From what I can tell, to do text classification you call get_rnn_classifier which creates the RNN part of the model plus the classifer. The classifier source code is as follows:

class LinearBlock(nn.Module):
    def __init__(self, ni, nf, drop):
        super().__init__()
        self.lin = nn.Linear(ni, nf)
        self.drop = nn.Dropout(drop)
        self.bn = nn.BatchNorm1d(ni)

    def forward(self, x): return self.lin(self.drop(self.bn(x)))


class PoolingLinearClassifier(nn.Module):
    def __init__(self, layers, drops):
        super().__init__()
        self.layers = nn.ModuleList([
            LinearBlock(layers[i], layers[i + 1], drops[i]) for i in range(len(layers) - 1)])

    def pool(self, x, bs, is_max):
        f = F.adaptive_max_pool1d if is_max else F.adaptive_avg_pool1d
        return f(x.permute(1,2,0), (1,)).view(bs,-1)
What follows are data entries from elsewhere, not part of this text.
Within r²SCAN+rVV10, AgCdGaTe3 (Cm) is found to have a density of 5.88 g/cm³, an energy above competing phases of 22 meV/atom and a cohesive energy of 2.86 eV/atom.
K2(NO2)(NO3) (P1) was studied in r2SCAN, where its density equals 2.06 g/cm³, its energy above competing phases equals 17 meV/atom and its cohesive energy equals 3.84 eV/atom.
Within r2SCAN, BeZnSi2As4 (I-4) is found to have a density of 4.43 g/cm³ and an energy above competing phases of 10 meV/atom.
ThTa2O7 (C2/m) was studied in r2SCAN, where its density equals 9.37 g/cm³, its energy above competing phases equals -18 meV/atom and its cohesive energy equals 7.61 eV/atom.
In experiments on V5W3O20 (monoclinic, R-Nb2O5 type, C2/m), the density is 5.21 g/cm³ (X-ray density). Within r²SCAN+U, V5W3O20 (P1) is found to have a density of 5.27 g/cm³ and an energy above competing phases of 26 meV/atom.
Within r²SCAN+rVV10, RbBa8Ag7Te8F8 (I-4m2) (no spin) is found to have a density of 6.31 g/cm³ and a cohesive energy of 4.31 eV/atom.
Li2CdSn2 (I41/amd) was studied in r²SCAN+rVV10, where its density equals 5.41 g/cm³, its energy above competing phases equals 4 meV/atom, its cohesive energy equals 2.59 eV/atom and its states at Fermi level equals 0.10 per eV per atom.
Within r2SCAN, Mg3Al14O24 (Cm) is found to have a density of 3.61 g/cm³, an energy above competing phases of 21 meV/atom and a cohesive energy of 6.27 eV/atom.
K2Na2NbW3O12 (Pmm2) was studied in r2SCAN, where its density equals 6.63 g/cm³, its energy above competing phases equals 8 meV/atom, its cohesive energy equals 5.83 eV/atom and its states at Fermi level equals 0.18 per eV per atom.
Within r²SCAN+rVV10, SbAs3Se6 (P-1) is found to have a density of 5.06 g/cm³, an energy above competing phases of 11 meV/atom and a cohesive energy of 2.98 eV/atom.
Within r²SCAN+rVV10, K2Th2Se5 (Cmce) is found to have a density of 5.92 g/cm³, an energy above competing phases of 15 meV/atom and a cohesive energy of 5.02 eV/atom.
DyMnSi (Pnma) was studied in r2SCAN, where its density equals 7.16 g/cm³, its energy above competing phases equals 7 meV/atom and its states at Fermi level equals 0.73 per eV per atom.
CeRh6Ge4 (P-6m2) was studied in r2SCAN, where its density equals 10.15 g/cm³, its energy above competing phases equals -41 meV/atom, its cohesive energy equals 5.52 eV/atom and its states at Fermi level equals 0.57 per eV per atom.
Within r²SCAN+U, Cu16ScIn7O32 (C2) is found to have a density of 6.86 g/cm³ and an energy above competing phases of 32 meV/atom.
TiTe3 (P21/m) was studied in optB86b-vdW, where its density equals 6.66 g/cm³, its energy above competing phases equals 24 meV/atom and its states at Fermi level equals 0.39 per eV per atom.
Within r²SCAN+rVV10, Mg2ZnAs2 (P3m1) is found to have a density of 4.44 g/cm³, an energy above competing phases of 4 meV/atom and a cohesive energy of 2.89 eV/atom.
Fe2Al2Se5 (P-3m1) was studied in r²SCAN+rVV10, where its density equals 4.71 g/cm³, its energy above competing phases equals 82 meV/atom and its cohesive energy equals 4.07 eV/atom.
Within r2SCAN, MgCdGe2As4 (I-4) is found to have a density of 4.84 g/cm³, an energy above competing phases of 3 meV/atom and a cohesive energy of 3.01 eV/atom.
Within r2SCAN, Ag2TiO3 (C2/c) is found to have a density of 6.48 g/cm³, an energy above competing phases of 9 meV/atom and a cohesive energy of 4.89 eV/atom.
Dy4As3S (I4/mmm) was studied in r2SCAN, where its density equals 7.99 g/cm³, its energy above competing phases equals 0 meV/atom and its states at Fermi level equals 0.20 per eV per atom.
Within r2SCAN, BaVN2 (Cmce) is found to have a density of 5.43 g/cm³, an energy above competing phases of 25 meV/atom and a cohesive energy of 5.36 eV/atom.
In the lab, Li2SnSe3 (monoclinic) shows a density of 4.078 g/cm³ (single crystal, calculated from X-ray cell). Li2SnSe3 (Cc) was studied in r²SCAN+rVV10, where its density equals 4.04 g/cm³, its energy above competing phases equals -7 meV/atom and its cohesive energy equals 3.41 eV/atom.
Hf36ZnSi17C18 (P-6m2) was studied in r2SCAN, where its density equals 10.69 g/cm³, its energy above competing phases equals 121 meV/atom, its cohesive energy equals 7.05 eV/atom and its states at Fermi level equals 0.37 per eV per atom.
Experimentally, Ca2GeO4 (Pnma) has a density of 3.53 g/cm³ (γ, olivine type). Ca2GeO4 (Pnma) was studied in r²SCAN+U, where its density equals 3.56 g/cm³ and its energy above competing phases equals -34 meV/atom.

    def forward(self, input):
        raw_outputs, outputs = input
        output = outputs[-1]
        sl,bs,_ = output.size()
        avgpool = self.pool(output, bs, False)
        mxpool = self.pool(output, bs, True)
        x = torch.cat([output[-1], mxpool, avgpool], 1)
        for l in self.layers:
            l_x = l(x)
            x = F.relu(l_x)
        return l_x, raw_outputs, outputs

To me this looks like dropout/BN/relu is being done on the final output layer. Isn’t this unusual? Why would you do these ops right before producing the log probabilities?

Apologies if this is answered somewhere in the video lectures, I just was poking through the source code trying to get an understanding of the model.

kireet · August 14, 2018, 7:40pm

this was my mistake, the dropout/BN applies to the input of the layers, so it all makes sense.